YOUTH directed by Paolo Sorrentino (Italy, 2015)
Whoever made this observation, knew something of the poignancy and sadness of growing old.
All Paolo Sorrentino’s films to date have featured elderly characters struggling to come to terms with the realisation that the best years of their lives are almost certainly behind them. Youth , despite its title, is no exception.Paradoxically, it is more about facing up to the inevitability of dying than the carefree pleasures of our ‘salad days’.
At its heart is the friendship between a retired composer Fred Ballinger (Michael Caine) and Mick Boyle (Harvey Keitel) a film director who believes that he still has at least one great film in him.
The expensively appointed hotel caters predominantly for elderly, and wealthy, patrons who are able to take advantage of its top class restaurant, lavish open air evening entertainment, massage parlours and saunas or can go on bracing walks in an idylllic setting.
One younger guest is Jimmy Tree (Paul Dano) a movie actor who resting before taking what he anticipates what will be a challenging role in a German film. Other patrons of note are a very obese Diego Maradona (played by Argentinian Roly Serrano) and the gorgeous Rumanian model Madalina Diana Ghenea as Miss Universe.

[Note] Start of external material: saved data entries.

Approximate values from a learned model:

Crystal & Symmetry & System & Functional & Formation energy of a close antisite pair [eV] \\
\hline
BeB$_{4}$S$_{7}$ & Cc & (Be_B + B_Be) defect complex, charge: 0 & ML-r²SCAN+rVV10 & 0.33 \\
TiGa$_{4}$O$_{8}$ & C2/m & (Ga_Ti + Ti_Ga) defect complex, charge: 0 & ML-r2SCAN & 0.25 \\
Bi$_{4}$Ni$_{8}$InAl$_{3}$Te$_{8}$ & R$\bar{3}$ & (Te_Bi + Bi_Te) defect complex, charge: 0 & ML-r²SCAN+rVV10 & 0.39 \\
Sc$_{2}$GeS & P4/nmm & (Ge_Sc + Sc_Ge) defect complex, charge: 0 & ML-r2SCAN & 5.95 \\
ScAgBa$_{2}$O$_{4}$ & P4/mmm & (Sc_Ag + Ag_Sc) defect complex, charge: 0 & ML-r2SCAN & 3.37 \\
SrGe$_{2}$ & R$\bar{3}$m & (Sr_Ge + Ge_Sr) defect complex, charge: 0 & ML-r2SCAN & 4.16 \\
SnHgAg$_{2}$S$_{4}$ & I$\bar{4}$2m & (Ag_Hg + Hg_Ag) defect complex, charge: 0 & ML-r2SCAN & 0.15 \\
ScNbO4 & P2/c & Sc and Nb on each other's sites, charge: 0 & ML-r2SCAN & 0.84 \\
Ti6Co3Pt5Se6O2 & P4/mmm & Co and Pt on each other's sites, charge: 0 & ML-r²SCAN+U & 0.25 \\
In$_{4}$CuBa & Cmcm & (Cu_In + In_Cu) defect complex, charge: 0 & ML-r2SCAN & 0.68 \\
MgSrO3 & Pnma & Mg and Sr on each other's sites, charge: 0 & ML-r²SCAN+U & 3.08 \\
MgLuRbS$_{3}$ & Cmcm & (Rb_Lu + Lu_Rb) defect complex, charge: 0 & ML-r²SCAN+rVV10 & 3.07 \\
V$_{2}$Se$_{3}$ & C2/m & one vanadium and one selenium atom with their lattice sites swapped, charge: 0 & ML-r²SCAN+rVV10 & 5.69 \\
SnAg$_{2}$Te$_{3}$ & Imm2 & (Ag_Sn + Sn_Ag) defect complex, charge: 0 & ML-r²SCAN+rVV10 & 0.96 \\
Mo$_{2}$B & I4/mcm & (B_Mo + Mo_B) defect complex, charge: 0 & ML-r2SCAN & 6.54 \\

The body culture that is so much a part of Italian culture plays a major part in the look of the movie although since most of the semi or wholly naked bodies are those of old men and women the effect of this cannot be deemed voyeuristic. The exception is where ‘Miss Universe’ takes a skinny dip in the hotel’s swimming pool with Fred and Mick as appreciative onlookers (an image that features on the current Italian posters).
A less than flattering cameo by Jane Fonda as one of Mick’s former starlets shows how no attempt is made to gloss over the ravages of the ageing process.
In many ways this is a little harsh on Fonda who in real life is far better preserved 78-year-old than this on-screen role suggests.
The rock at the heart of the movie is an outstanding performance by Michael Caine who manages to convey a sense of elegance and dignity yet also convincing portrays of a man burdened by his past mistakes. Notably, he comes to recognise how his focus on his work led to the neglect of his daughter (played by Rachel Weisz).
The movie is beautifully shot, with a Felliniesque attention to detail and it is significant that the film is dedicated to another towering figure of Italian cinema, Francesco Rosi, who died in January 2015.
As with both those directors, the distinctiveness of Sorrentino’s cinematic language lies in the way he incorporates extravagant visual sequences and, like Fellini, loves to create surreal set pieces.
Sorrentino makes no apology for the fact that he is mainly interested in the lives of artists, models and footballers and has never pretended to be a social realist.
Another aspect that makes this movie so memorable is the intelligent use of a diversity of musical styles to establish a range of moods. The casting of retro pop singer Paloma Faith (as herself) doesn’t really fit so well but this is more than compensated for by highlights which include the measured balladry of Mark Kozelek, a dramatic piece by Godspeed!You Black Emperor and, in a climactic scene, opera singer Sumi Jo performing a ‘simple song’ ostensibly written Fred Ballinger but actually composed by David Lang.
Youth doesn’t achieve the artistic heights of the oscar-winning La Grande Bellezza but it nevertheless confirms Paolo Sorrentino as one of the most gifted filmmakers on the planet right now.